Here we propose the UMD package - an open-source package written in Python to analyze the output of molecular dynamics simulations. The UMD package allows for the computation of a wide range of structural, dynamical, and thermodynamical properties (Figure 1). The package is available via the GitHub website (https://github.com/rcaracas/UMD_package) and via a dedicated page (http://moonimpact.eu/umd-package/) of the ERC IMPACT project as an open-access package.

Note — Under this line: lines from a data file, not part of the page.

When W (P6/mmm) is calculated with DFT (LDA) (remark: without LO-TO splitting), the ω_max(Γ) is 170 1/cm.

We ran DFT-PBEsol on tetragonal Ta5Ru3 (P4/mmm) and found that its theoretical band-gap energy is 0.00 eV.

We ran HSEsol on rhombohedral Lu2N (R-3m) and found that its average DOS within approximately ±0.2 eV of the Fermi level is 0.513 states/eV per atom, its average Fermi velocity is 4.385 10⁵ m/s, its shear modulus (VRH average) is 51.38 GPa, its modulus of elasticity (Hill average) is 132.1 GPa, its elastic modulus C11 is 225.4 GPa and its elastic modulus C12 is 68.01 GPa.

We ran SevenNet-0 (machine-learned potential) on trigonal HgAlTeI (P3m1) (remark: doubtful: it relaxed to a cell whose proportions differ from the given one's by over 8%) and found that its ΔHf is -0.45 eV atom⁻¹.

When orthorhombic calcium dioxide (CaO2) (Pna2_1) (biaxial ε∥ = -1%, (001) plane) is calculated with DFT (r2SCAN) (remark: without LO-TO splitting), the ω_max(Γ) is 890 1/cm.

We ran BEEF-vdW on tetragonal Pt4Pd6LiCu (I4/mmm) and found that its ΔHf is -0.11 eV atom⁻¹.

When tetragonal Li2MgHgAs2 (P-4m2) is calculated with LC-ωPBE, the theoretical lowest direct band-gap energy E_dir is 4.964 eV.

We ran WC on 2H-gold and found that its atomic volume is 17.2 A^3/atom. When Au (P63/mmc) is measured, the volume is 17.77 Å³/atom (diffraction).

We ran SevenNet-l3i5 (machine-learned potential) on LaYOs2Ge2Si4 (Amm2) and found that its ΔHf is -0.57 eV atom⁻¹.

When tetragonal TiVGe (P4/nmm) is calculated with DFT-PBEsol (remark: without LO-TO splitting), the ω_max(Γ) is 324 1/cm.

When tetragonal Y4SeO3F4 (I4mm) is calculated with DFT (r2SCAN), the ρ is 5.735 g/cm^3, the mean distance to the closest neighbouring atom is 2.328 Å, the length of lattice vector a is 5.054 Å, the c lattice constant is 12.66 Å, the mean bond length at the O site for 5-fold coordination is 2.568 Å and the mean bond length at the Se site for 5-fold coordination is 2.644 Å.

When Heusler ZrPd2Al (Fm-3m) is calculated with LDA+SOC, the average DOS within approximately ±0.2 eV of the Fermi level is 0.691 states/eV per atom and the average Fermi velocity is 3.951 10⁵ m/s.

We ran DFT (r2SCAN) on K2NaLiSSe (Pmm2) (-0.5% biaxial strain in the (100) plane) and found that its strain energy is 0.207 meV atom⁻¹ and its mean biaxial stress (tension positive) is -0.268 GPa.

We ran WC on rhombohedral BaRhZn2 (R-3m) (remark: doubtful) and found that its average Fermi velocity is 3.820 10⁵ m/s.

When tetragonal Pd4Au4Ge (I4/mmm) is calculated with DFT (r2SCAN), the ΔHf is -0.11 eV atom⁻¹.

When tetragonal CaAgGaAl2 (I4mm) is calculated with hybrid DFT (HSE06), the atomic volume is 20.2 A^3/atom.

To make it universal and easier to handle, our approach is to first extract all the information related to the thermodynamic state and the atomic trajectories from the output file of the actual molecular-dynamics run. This information is stored in a dedicated file, whose format is independent of the original MD package where the simulation was run. We name these files “umd” files, which stands for Universal Molecular Dynamics. In this way, our UMD package can be easily used by any ab initio group with any software, all with a minimum effort of adaptation. The only requirement to use the present package is to write the appropriate parser from the output of the particular MD software into the umd file format, if this is not yet existent. For the time being, we provide such parsers for the VASP8 and the QBox9 packages.

Figure 1
Figure 1: Flowchart of the UMD library.
Physical properties are in blue, and major Python scripts and their options are in red. Please click here to view a larger version of this figure.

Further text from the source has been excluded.